Shepard plays Charlie Bronson, a regular dude — or so it seems — who's somehow landed himself in witness protection. The one saving grace in his small-town exile — aside from the chance to give himself a name cooler than the one he was given at birth — is his girlfriend, Annie (Kristen Bell), who teaches at a local two-bit community college. Her dream is to someday use her doctorate in conflict resolution, pretty hard to do in a tiny town.
Miraculously, she gets her chance. (To give you an idea of the movie's gloriously whacked-out worldview, Kristin Chenoweth plays the fairy godmother who makes it so.) The catch is that she'll have to move to Los Angeles, and Charlie — who needs to remain under the cockeyed protection of the U.S. marshal who's been assigned to him, played by a shambling and very funny Tom Arnold — can't follow her there.
But after a bitter argument, he decides Annie's love is worth the risk. And so he tosses everything she'll need for her L.A. sojourn — in a silly-wonderful blast of movie logic, it all fits in a duffel bag and a little train case — into the trunk of a souped-up '67 Lincoln, and the two take off for a new life. This is a romance, after all, and Charlie figures he'll deal with any complications that arise.
As it turns out, the biggest one is played by Bradley Cooper in yellow-tinted aviators and deeply unflattering dirty-blond dreadlocks — and giving his best performance, ever, as a bank robber whom Charlie sold down the river years before.
Shepard wrote Hit and Run himself, possibly as a way of giving Bell (his partner in real life) a role worthy of the quicksilver gifts she brought to television's Veronica Mars. He pulls it off. Bell and Shepard are lovely together, whether their characters are squaring off or turtledoving.
As Annie, Bell is luminous and just a little loopy in a '30s-comedy way. Shepard's Charlie looks and talks like a dumb lug, but it's simply that he's got the kind of intelligence that needs to be teased out of him, and Shepard plays that deftly.
Charlie keeps Annie calm when she heads into a tailspin, and she helps smooth over some of his rougher edges, lecturing him on the reasons he shouldn't use the anti-gay f-word as a synonym for "lame." (She's right, and he knows it.)

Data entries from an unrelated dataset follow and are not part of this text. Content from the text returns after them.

## Bi0.5Pb0.5Mn0.5Ti0.5O3 (cubic perovskite)
Experimental results
magnetic order: ferromagnetic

Reported measurements

- (UO2)3(AsO4)2(H2O)12 (troegerite, specific gravity of mineral): density (measured) 3.3 g/cm³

Values from experiment

compound & method & value [nm3] \\
\hline
SrSnO3 (Pnma, powder): Volume of the orthorhombic unit cell (four formula units) of SrSnO3 with 10% of the Sn replaced by Fe; the volume itself, not a change & experiment & 0.261 \\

ScPdSi is a metal, with no band gap.

The band gap of Ge2Pd2Yb is 0 eV, as it is metallic.

PdSn is a metallic conductor, and has no band gap.

CePd2In has a band gap of 0 eV. It is a metal.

As a bonus, Hit and Run — which shows clear affection for '70s exploitation pictures like Dirty Mary Crazy Larry and Eat My Dust — features more and better stunt driving than even the great (though perhaps not accurately named) Drive did. Some of it doesn't exactly qualify as driving: Arnold's character loses control of the minivan he's driving not once, not twice, but more than three times. Why should this become funnier each time it happens? You comedy theorists may know the answer, but please keep it to yourselves.
Arguably, these days it's easier to make a successful comedy than it is to make a romance. Miraculously, Hit and Run works as both. The picture's finest and perhaps most delicate moment arrives late in the game, after Charlie and Annie have survived many small arguments and some pretty big ones. Strapped into their car with those race-car driver harnesses, they lean in for a kiss, only to realize that the tightly buckled contraptions prevent them from reaching each other.
No matter — they drive off, putting the kiss on hold. Just because we don't see it doesn't mean it's not inevitable. True love demands a strong constitution, and an even stronger seat belt.